A friend of mine covers his house in Christmas lights each year (and i mean covers), motorised / inflatable figures etc... Although being slightly insane it is for a good cause.

Any way... This year at the donations box we want to have a display screen on a old LCD screen having some thing like Santa clause as the idle screen and possibly a counter which will indicate how much money we have raised so far. I also want to set it up with some sort of I/O board so that when some one puts some money in it displays thank you on the screen and Santa can go "ho ho ho" or some thing like that (you get the idea I hope).

Has anyone done some thing like this before, obviously not with Christmas lights etc but maybe they can recommend an I/O board for Linux? Also how would you guys play some animations (which are not even created yet, ideas welcome here as well).

I would like to do this in Ubuntu / Linux if at all possible however is some one know of another solutions please feel free to suggest it.

Oh yeah in future it would be kool to be able to control the lights from the machine but that's not essential now.

Many Thanks

Keith

ksudbury
October 9th, 2007, 02:10 AM
Bump :D

frup
October 9th, 2007, 02:30 AM
I may be very wrong here but wouldn't a simple micro controller connect through a serial port be sufficient? obviously you could do it through USB too.

ksudbury
October 9th, 2007, 03:29 AM
Basically, I want a switch then it is pressed it loads a script on the Ubuntu box saying "Thank You".

I guess I could do the animations in Flash?



Thanks

frup
October 9th, 2007, 03:59 AM
Now I don't really understand what you are trying to do.

tgalati4
October 9th, 2007, 04:29 AM
There are a few internet-webpage-controlled Christmas displays.
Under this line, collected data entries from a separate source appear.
Formula  System  Theory  Result
gaseous SnMe3F  -  PBE0-D3(BJ)  Sn-C distance (centre to ligand) 2.132 Å; Sn-F distance (centre to ligand) 1.945 Å; intrinsic atomic orbital charge on the central Sn 1.47 e; Bader charge on the central Sn 1.84 e
gaseous SnMe3(O2CH)  -  PBE0-D3(BJ)  Sn-C distance (centre to ligand) 2.129 Å; shortest Sn-O distance (centre to ligand) 2.074 Å; longest Sn-O distance (centre to ligand) 2.865 Å; intrinsic atomic orbital charge on the central Sn 1.36 e; Bader charge on the central Sn 1.79 e
gaseous SnEt3  name: triethyltin  ωB97X-D3(BJ)  Sn-C distance (center to ligand) 2.167 Å; smallest C-Sn-C angle 106 degrees; largest C-Sn-C angle 108 degrees
gaseous SnMe(OH)3  name: trihydroxo(methyl)tin  ωB97X-D3(BJ)  Sn-C distance 2.101 Å; Sn-O distance (center to ligand) 1.958 Å; C-Sn-O angle 113 degrees; O-Sn-O angle 106 degrees
gaseous SnMe3(NC4H8)⁺  doublet, cation of: trimethyl(pyrrolidino)tin  ωB97X-D3(BJ)  Sn-C distance (center to ligand) 2.111 Å; Sn-N distance 2.183 Å; smallest C-Sn-C angle 117 degrees; largest C-Sn-C angle 118 degrees; smallest C-Sn-N angle 100 degrees; largest C-Sn-N angle 101 degrees
gaseous Sn(tBu)(NMe2)⁺  doublet, cation of: (tert-butyl)(dimethylamido)tin  ωB97X-D3(BJ)  Sn-C distance (center to ligand) 2.500 Å; Sn-N distance 1.974 Å; C-Sn-N angle 108 degrees
gaseous Sn(CF3)Cl3  -  PBE0-D3(BJ)  Sn-C distance (centre to ligand) 2.210 Å; Sn-Cl distance (centre to ligand) 2.296 Å; intrinsic atomic orbital charge on the central Sn 1.22 e; Bader charge on the central Sn 1.95 e
gaseous SnMe  name: methyltin  ωB97X-D3(BJ)  Sn-C distance 2.180 Å
gaseous SnEt2Cl2⁻  doublet, anion of: dichlorodiethyltin  ωB97X-D3(BJ)  Sn-C distance (center to ligand) 2.168 Å; Sn-Cl distance (center to ligand) 2.577 Å; C-Sn-C angle 105 degrees; smallest C-Sn-Cl angle 95 degrees; largest C-Sn-Cl angle 96 degrees; Cl-Sn-Cl angle 162 degrees
gaseous SnMe2F⁺  singlet, cation of: fluorodimethyltin  ωB97X-D3(BJ)  Sn-C distance (center to ligand) 2.088 Å; Sn-F distance 1.885 Å; C-Sn-C angle 145 degrees; C-Sn-F angle 108 degrees
gaseous SnMe3(SiMe3)  name: trimethyl(trimethylsilyl)tin  ωB97X-D3(BJ)  Sn-C distance (center to ligand) 2.142 Å; Sn-Si distance 2.535 Å; C-Sn-C angle 107 degrees; C-Sn-Si angle 112 degrees
gaseous SnMe(NH2)3  -  PBE0-D3(BJ)  Sn-C distance (centre to ligand) 2.133 Å; shortest Sn-N distance (centre to ligand) 2.021 Å; longest Sn-N distance (centre to ligand) 2.032 Å; intrinsic atomic orbital charge on the central Sn 1.47 e; Bader charge on the central Sn 2.02 e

Do a google search. Most use X10 control modules and some scripts to drive them.

There are also serial and parallel port and PCI control cards for industrial automation. These are not trivial to set up. They require programming and some soldering skills to make breakout cables and possibly relays that are controlled by these devices. I don't know of any off-the-shelf Christmas, USB light switcher. That would be idea.